1

I need to extract a block of text from pdf. This text has the same font-family as characteristics. Any ideas? cheers

Edit: Let me ask the question in other way: How can i extract just the "Bold" text from pdf page?

user1677293
  • 9
  • 1
  • 4
  • You can derive your own text extracting class from `PDFTextStripper` and therein filter the data to be added to the extracted text. Depending on your source PDF, though, the actual issue might be to *recognize* bold written text. Sometimes it is easy if an actual bold font is used which announces its boldness. Sometimes, though, fonts don't tell, and sometimes mechanisms are used to emulate boldness, e.g. double drawing with a small offset or drawing using a larger stroke value.

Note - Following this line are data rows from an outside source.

## InGaAl4P2As4 (Cm), ε_biax = +1% in the (100) plane
PET-MAD-S 1.6+D3(BJ) (machine-learned potential) results
E(ε) − E(0): 2.178 meV per atom
mean biaxial stress (tension positive): 1.522 GPa

## orthorhombic Cu3Ge, ε_biax = +3% in the (010) plane
DFT-r2SCAN results
remark: doubtful
E(ε) − E(0): 12.30 meV per atom

## PtS (P42/mmc), -1% uniaxial strain parallel to [100]
DFT-PBEsol results
E(ε) − E(0): 0.870 meV per atom
applied uniaxial stress (σ > 0 for tension): -1.519 GPa

## SiP (P-3m1), ε_biax = +2% in the (0001) plane
r²SCAN+rVV10 results
E(ε) − E(0): 10.28 meV per atom
mean biaxial stress (tension positive): 3.925 GPa

## HfTi2SiC4 (P3m1), +1.6% biaxial strain in the (0001) plane
DFT-PBEsol results
E(ε) − E(0): 4.501 meV per atom
mean biaxial stress (tension positive): 3.444 GPa

## TiSn3S3Se5 (P3m1), -0.8% uniaxial strain parallel to [1-100]
r²SCAN+D3(BJ) results
remark: doubtful
E(ε) − E(0): 0.554 meV per atom
applied uniaxial stress (σ > 0 for tension): -0.921 GPa

## Ga2Al4PNAs4 (Cm), shear strain of +3% between the [001] and [010] directions
DFT (LDA) results
E(ε) − E(0): 2.942 meV per atom
shearing stress: 1.616 GPa

## zinc-blende ZnS, +1% uniaxial strain parallel to [110]
Stillinger-Weber (force field) results
E(ε) − E(0): 0.361 meV per atom
applied uniaxial stress (σ > 0 for tension): 0.585 GPa

## AgSn2 (Fm-3m), ε_biax = -0.8% in the (111) plane
MS-B86bl results
E(ε) − E(0): 1.121 meV per atom
mean biaxial stress (tension positive): 0.215 GPa

## Sc4PSe3 (Pm-3m), ε_biax = -1% in the (111) plane
PET-OMAD-S (machine-learned potential) results
E(ε) − E(0): 1.408 meV per atom
mean biaxial stress (tension positive): -1.204 GPa

## Zn3CdO2S2 (C2), +2% biaxial strain in the (001) plane
PET-OMAD-S+D3(BJ) (machine-learned potential) results
E(ε) − E(0): 3.975 meV per atom
mean biaxial stress (tension positive): 2.002 GPa

## GaAl5P5As (Cm), ε_biax = +1% in the (001) plane
DFT-PBEsol results
E(ε) − E(0): 2.235 meV per atom
mean biaxial stress (tension positive): 1.707 GPa

## Bi3S3O2 (I4/mmm), +2.4% biaxial strain in (001), no Poisson relaxation
r²SCAN+D3(BJ) results
E(ε) − E(0): 16.03 meV per atom
mean biaxial stress (tension positive): 4.921 GPa

## Si (Ia-3), +3% strain along [001], no Poisson relaxation
r²SCANh results
E(ε) − E(0): 9.804 meV per atom
applied uniaxial stress (σ > 0 for tension): 5.817 GPa

## CsLiI2 (P4/nmm), +3% uniaxial strain along [001], other dimensions held
GAM results
E(ε) − E(0): 1.926 meV per atom
applied uniaxial stress (σ > 0 for tension): 0.542 GPa

## Au2ZnSiS4 (Pmn21), -1.2% biaxial strain in the (001) plane
PET-OMAD-S+D3(BJ) (machine-learned potential) results
E(ε) − E(0): 1.837 meV per atom
mean biaxial stress (tension positive): -1.299 GPa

Simulation summary

Within r²SCAN+rVV10, a surface N atom (bonded to 2 Al, and to Mo of the adsorbate; 0.1 Å above the adsorbate-free surface's top heavy atom) beside the adsorbed product of the step MoO2Cl2 → MoO2Cl* + Cl* on clean AlN(10-10) surface (areal coverage of 1.08 per square nanometer) (remark: the product may have lower forms) is found to have a N-Al bond distance of 1.89 Å and a N–Mo bond length to the adsorbate of 1.83 Å.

First-principles data

## Mg2ZnGa5 (Cmmm)
DFT-HSE06 results
computed bandgap: 0.0 eV

## Ti3GaB (Cmcm)
optB88-vdW results
remark: doubtful: it includes the strain energy of another functional's geometry
ΔHf: -0.5 eV atom⁻¹

## Ca2Ag (I4/mmm)
DFT-HSE06 results
remark: doubtful: it includes the strain energy of another functional's geometry
ΔHf: -0.2 eV atom⁻¹

## ScPdCuSn (F-43m)
DFT-HSE06 results
computed bandgap: 0.0 eV

## CsSrCO3F (P-6m2), -0.75% biaxial strain parallel to (11-20)
PBEsol+D3(BJ) results
computed minimum direct energy gap: 4.504 eV

## Sn2Ge3S2Se3 (R3m), at a pressure of 2 GPa
DFT-r2SCAN results
remark: without LO-TO splitting
highest phonon wavenumber at q = 0 (without LO–TO splitting): 257 cm-1

## Sr2YLaIr (P4/mmm)
PET-MAD-S 1.6 (machine-learned potential) results
remark: without LO-TO splitting
highest phonon wavenumber at q = 0 (without LO–TO splitting): 162 cm-1

## InSeF (C2/m)
SevenNet-l3i5+D3(BJ) (machine-learned potential) results
lowest q = 0 optical phonon frequency ν_opt (minus sign if imaginary): 40.51 cm-1

## NaLiCdO2 (P3m1), biaxially strained by +3% in the (11-20) plane, cell otherwise fixed
DFT (LDA) results
remark: doubtful
mean high-frequency relative permittivity: 4.818
n∞ (orientational average): 2.195

## Rh2Al3 (P-3m1)
DFT-PBEsol results
remark: without LO-TO splitting
highest phonon wavenumber at q = 0 (without LO–TO splitting): 350 cm-1

## Na2AlGaTe4 (I-42m)
r2SCAN-L results
ΔHf: -0.7 eV atom⁻¹

## Mn3Sn (Fm-3m)
DFT-PBEsol results
remark: not the ground state
mean density of states in a window of roughly ±0.2 eV centred on EF: 1.271 states/eV per atom
mean carrier speed at the Fermi energy: 1.515 10⁵ m/s
spin polarisation of the electronic states near the Fermi level: 21.55 %
largest single-site spin moment (m_max): 2.586 μB
lab value: Mn3Sn (phase not stated): ordered moment = 3 μB (for Mn, approximate, non-collinear 120 degree order)

## LuCo2Ge2 (Fmmm)
AM05 results
mean density of states in a window of roughly ±0.4 eV centred on EF: 0.677 states/eV per atom

## CaLa2SnN (P4/mmm)
r2SCAN+rVV10 results
atomic volume: 25 Å³ per atom

## Hf5Si (R32)
DFT-r2SCAN results
mass density: 12.39 g/cm³
avg. NN distance rNN: 2.942 Å
a: 5.511 Å
unit-cell parameter c: 14.06 Å
Hf-site bond distance averaged over the first neighbor shell: 3.043 Å

## Na5H4F (R-3m)
HSE06+BSE results
electron–hole binding energy of the lowest direct excitonic state: 0.958 eV
first bright exciton energy EX: 4.771 eV
refractive index n at 589 nm with electron-hole interaction: 1.874

## Ti2AgGa (Fm-3m)
PET-MAD-S 1.6 (machine-learned potential) results
atomic volume: 16 Å³ per atom

## MgO (I4/m)
r2SCAN+D3(BJ) results
static dielectric constant: 5
lab value: MgO (periclase, Fm-3m): static permittivity = 9.65 (at 1 MHz)

## CsZn2BO3Cl2 (R32), -1.5% biaxial strain in the (0001) plane
DFT-PBEsol results
lowest q = 0 optical phonon frequency ν_opt (minus sign if imaginary): 33.54 cm-1

## Ti5Mn3Ge4 (C2/m)
PET-OMat-S (machine-learned potential) results
remark: doubtful: the cell and its end members may not have kept one structure
enthalpy of mixing ΔH_mix from the I4/mmm end members Mn2Ge and Ti2Ge: -124.8 meV atom⁻¹

## Zr3TaCN3 (Amm2)
DFT (LDA) results
remark: doubtful: it includes the strain energy of another functional's geometry
ΔHf: -1.7 eV atom⁻¹

## W2Se2STe (Cm)
HISS results
remark: doubtful: it includes the strain energy of another functional's geometry
enthalpy of mixing ΔH_mix from the Imm2 end members W2S3Te and W2Se3Te: 9.644 meV atom⁻¹

## SrCaAuAs (F-43m)
DFT-r2SCAN results
electron band mass: 0.16 m_e

## CaIrSn (P4/nmm), +1.5% biaxial strain in the (001) plane
DFT-r2SCAN results
mean density of states in a window of roughly ±0.2 eV centred on EF: 0.465 states/eV per atom
strain energy Es: 5.561 meV atom⁻¹
mean in-plane stress σ∥ (positive = tensile): 2.471 GPa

Computed values

We ran PBE+D3(BJ) on WMoS$_{3}$Te (space group P3m1, no. 156) ((0001) plane strained biaxially by -1.5%) and found that its calculated lowest direct bandgap is 1.049 eV.

We ran HSE06@PBE on Ta$_{2}$O$_{5}$ (space group Cmmm, no. 65) ((001) plane strained biaxially by +3%) and found that its calculated lowest direct bandgap is 4.544 eV. In the lab, unstrained Ta2O5 (Amm2) shows a band gap of 4.0 eV (powder, diffuse reflectance).

When cubic SrTiO3 (space group Pm-3m) (-1.6% uniaxial strain along [111]) is calculated with GW (G0W0@PBE), the calculated lowest direct bandgap is 3.593 eV. Experiment gives unstrained SrTiO3 (Pm-3m) a smallest direct gap of 3.74 eV (photoelectrolysis quantum efficiency).

We ran DFT-HSE06 on AlB$_{3}$As$_{4}$ (space group P$\bar{4}$3m, no. 215) and found that its calculated lowest direct bandgap is 1.514 eV.

When CsSnCl$_{2}$Br (space group P4/mmm, no. 123) ((001) plane strained biaxially by +1%) is calculated with PBEsol+D3(BJ), the calculated lowest direct bandgap is 0.565 eV. As measured, unstrained CsSnCl2Br (alloy, Pm-3m) has a band gap of 2.42 eV (diffuse reflectance).

We ran PBE0@PBE on AlBNAs (space group R3m, no. 160) and found that its calculated lowest direct bandgap is 2.002 eV.

We ran DFT-HSE06 on SiO$_{2}$ (space group C2/c, no. 15) (-4.5% uniaxial strain parallel to [010]) and found that its calculated lowest direct bandgap is 7.623 eV. As measured, unstrained SiO2 (P42/mnm) has an optical gap of 8.75 eV (single crystal, 290 K, optical absorption threshold).

We ran GW (G0W0@PBE) on InAlPAs (space group R3m) and found that its calculated lowest direct bandgap is 1.520 eV.

We ran GLLB-SC on ScGe$_{2}$SbTe$_{5}$ (space group P3m1, no. 156) and found that its calculated lowest direct bandgap is 0.712 eV.

We ran GW (G0W0@LDA) on rhombohedral CsGeCl$_{3}$ (+0.75% uniaxial strain parallel to [1$\bar{1}$00]) and found that its calculated lowest direct bandgap is 3.736 eV.

We ran HSE06@PBE on GeSi$_{2}$N$_{4}$ (space group P2$_{1}$/m, no. 11) (+2% uniaxial strain parallel to [010]) and found that its calculated lowest direct bandgap is 5.283 eV.

When BiSbS$_{3}$ (space group Pnma, no. 62) (in the unit cell of BiSbSe$_{3}$) is calculated with HSE06@PBE, the calculated lowest direct bandgap is 2.066 eV.

When Pb$_{3}$SnTe$_{4}$ (space group P4/mmm, no. 123) is calculated with PBE0, the calculated lowest direct bandgap is 1.286 eV.

When BaSrZr$_{2}$O$_{6}$ (space group Amm2, no. 38) (+3.6% equibiaxial strain in (001), other strain components zero) is calculated with DFT (LDA), the calculated lowest direct bandgap is 3.227 eV.

We ran MS2 on ZrGeO$_{4}$ (space group Pmn2$_{1}$, no. 31) and found that its calculated lowest direct bandgap is 2.231 eV.

When Ga$_{3}$AlAs$_{4}$ (space group Amm2, no. 38) (-4.5% uniaxial strain parallel to [001]) is calculated with DFT-PBE, the calculated lowest direct bandgap is 0.337 eV. Experimentally, Ga0.75Al0.25As (alloy, F-43m) has a band gap of 1.81 eV (film, 300 K, direct, reflectivity).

I'm not sure whether PDFBox recognizes all these techniques out of the box. – mkl Sep 19 '13 at 07:12
  • have you find the solution for this? – chinna_82 Jan 02 '14 at 08:24

1 Answers1

0
public String pdftoText(String fileName){
    try {
        File f = new File(fileName);
        if (!f.isFile()) {
            System.out.println("File not exist.");
            return null;
        }
        parser = new PDFParser(new FileInputStream(f));
        parser.parse();
        cosDoc = parser.getDocument();
        pdfStripper = new PDFTextStripper();
        pdDoc = new PDDocument(cosDoc);
        parsedText = pdfStripper.getText(pdDoc);
        cosDoc.close();
        pdDoc.close();
        return parsedText;
    } catch (IOException ex) {
        Logger.getLogger(PDFTextParser.class.getName()).log(Level.SEVERE, null, ex);
        return null;
    }
}

Before run:add pdfbox.jar to your project

Vahap Gencdal
  • 1,900
  • 18
  • 17